Your task: Some of the lines below need repeating. Reproduce exactly those between the lines holding "Ga -0.001 3.999 11.94" and "As 3.993 2.084 16.164", inclusive.

::::

Relaxed structures: TiSi

Biaxial strain was applied to TiSi in the (010) plane. Positive strain is tensile. The atoms and the rest of the lattice relaxed, so that the only stress is the imposed one.

TiSi (Pnma), -1.5% biaxial strain in the (010) plane, relaxed in PBEsol (VASP):
{"group": "Pnma", "cell": {"a": 6.355, "b": 3.66, "c": 4.89}, "sites": [["Si", "4c", 0.0435, 0.25, 0.6466], ["Ti", "4c", 0.1769, 0.25, 0.1314]]}

TiSi (Pnma), +1.5% biaxial strain in the (010) plane, relaxed in PBEsol (VASP):
{"group": "Pnma", "cell": {"a": 6.549, "b": 3.585, "c": 5.039}, "sites": [["Si", "4c", 0.0447, 0.25, 0.6463], ["Ti", "4c", 0.1754, 0.25, 0.1273]]}

TiSi (Pnma), +3% biaxial strain in the (010) plane, relaxed in PBEsol (VASP):
{"group": "Pnma", "cell": {"a": 6.646, "b": 3.545, "c": 5.113}, "sites": [["Si", "4c", 0.0453, 0.25, 0.6464], ["Ti", "4c", 0.1746, 0.25, 0.1251]]}

TiSi (Pnma), +3% biaxial strain in the (010) plane, other dimensions held, relaxed in PBEsol (VASP):
{"group": "Pnma", "cell": {"a": 6.646, "b": 3.623, "c": 5.113}, "sites": [["Si", "4c", 0.0448, 0.25, 0.646], ["Ti", "4c", 0.1754, 0.25, 0.1271]]}

Relaxed structures: GaAs/In0.1875Ga0.8125As0.625P0.375 on GaAs(001)

Each layer is strained to the substrate's lattice, and an alloy is one quasirandom cell.

A superlattice of the two layers (As41Ga43In5P7), relaxed in r2SCAN:
96
Lattice="7.9917 0 0 0 7.9917 0 0 0 33.9153" pbc="T T T"
Ga 0.002 0.035 0.684
Ga 3.993 0.002 0.704
Ga 0.002 3.95 0.727
Ga 3.993 3.991 0.76
As 1.992 0.006 2.111
As 5.999 0.006 2.107
As 1.99 3.988 2.144
As 6.001 3.988 2.139
Ga 1.998 1.991 3.538
Ga 5.993 1.991 3.536
Ga 1.989 5.999 3.526
Ga 6.002 5.999 3.524
As -0.001 1.994 4.942
As 3.996 1.994 4.941
As -0.001 5.997 4.942
As 3.996 5.995 4.925
Ga 0 0 6.347
Ga 0 3.996 6.347
Ga 3.996 3.998 6.341
Ga 3.996 7.988 6.34
As 2 7.991 7.745
As 5.992 7.991 7.745
As 2 3.997 7.754
As 5.992 3.997 7.754
Ga 1.999 1.992 9.155
Ga 5.993 1.992 9.154
Ga 1.999 6 9.156
Ga 5.993 6 9.155
As 0 1.987 10.56
As 3.997 1.985 10.562
As 0 6.007 10.559
As 3.997 6.007 10.562
Ga -0.001 3.999 11.94
Ga 3.998 3.996 11.94
Ga 0 0 11.991
Ga 3.997 0.001 11.996
As 1.999 4 13.331
As 5.994 4 13.336
As 1.996 0.001 13.408
As 5.997 0.002 13.413
Ga 1.995 2.038 14.771
Ga 5.999 2.037 14.779
Ga 2.001 5.96 14.778
Ga 5.993 5.961 14.785
As 0.006 2.09 16.18
As 3.993 2.084 16.164
As 0.005 5.903 16.179
As 3.993 5.918 16.185
In 0.01 -0.001 17.698
In 3.988 0.017 17.712
Ga 0.007 3.998 17.692
Ga 3.992 3.989 17.664
As 2.017 3.991 19.119
As 5.979 3.991 19.094
As 1.993 0.013 19.339
As 6.001 0.012 19.307
Ga 1.979 2.059 20.649
Ga 6.016 2.057 20.609
Ga 2.023 5.941 20.614
Ga 5.979 5.943 20.577
P 7.975 2.111 21.931
As 4.017 2.012 22.039
As 7.98 5.886 21.95
As 4.019 5.982 22.042
In 7.952 0.052 23.393
Ga 7.94 3.943 23.392
Ga 4.049 3.994 23.448
Ga 4.048 0.003 23.469
As 1.983 3.979 24.76
P 6.009 3.981 24.773
As 2.072 0.013 24.903
P 5.924 0.013 24.905
Ga 6.019 5.943 26.131
Ga 5.979 2.049 26.173
Ga 2.009 2.054 26.246
Ga 1.957 5.938 26.2
P 4.012 2.11 27.528
P 7.973 2.089 27.495
As 4.007 5.883 27.538
P 7.968 5.896 27.494
Ga 7.978 3.99 28.908
In 7.976 7.989 28.919
In 4.006 0.051 28.978
Ga 4.006 3.94 28.998
As 1.97 3.975 30.372
As 6.019 3.975 30.395
As 1.974 0.013 30.552
As 6.013 0.012 30.578
Ga 1.992 5.947 31.835
Ga 1.935 2.038 31.89
Ga 6.054 2.039 31.906
Ga 5.998 5.946 31.852
As 3.991 2.026 33.243
As 3.991 5.963 33.244
P 0.003 2.019 33.272
As 0.004 5.963 33.254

::::

Exercise output:
Ga -0.001 3.999 11.94
Ga 3.998 3.996 11.94
Ga 0 0 11.991
Ga 3.997 0.001 11.996
As 1.999 4 13.331
As 5.994 4 13.336
As 1.996 0.001 13.408
As 5.997 0.002 13.413
Ga 1.995 2.038 14.771
Ga 5.999 2.037 14.779
Ga 2.001 5.96 14.778
Ga 5.993 5.961 14.785
As 0.006 2.09 16.18
As 3.993 2.084 16.164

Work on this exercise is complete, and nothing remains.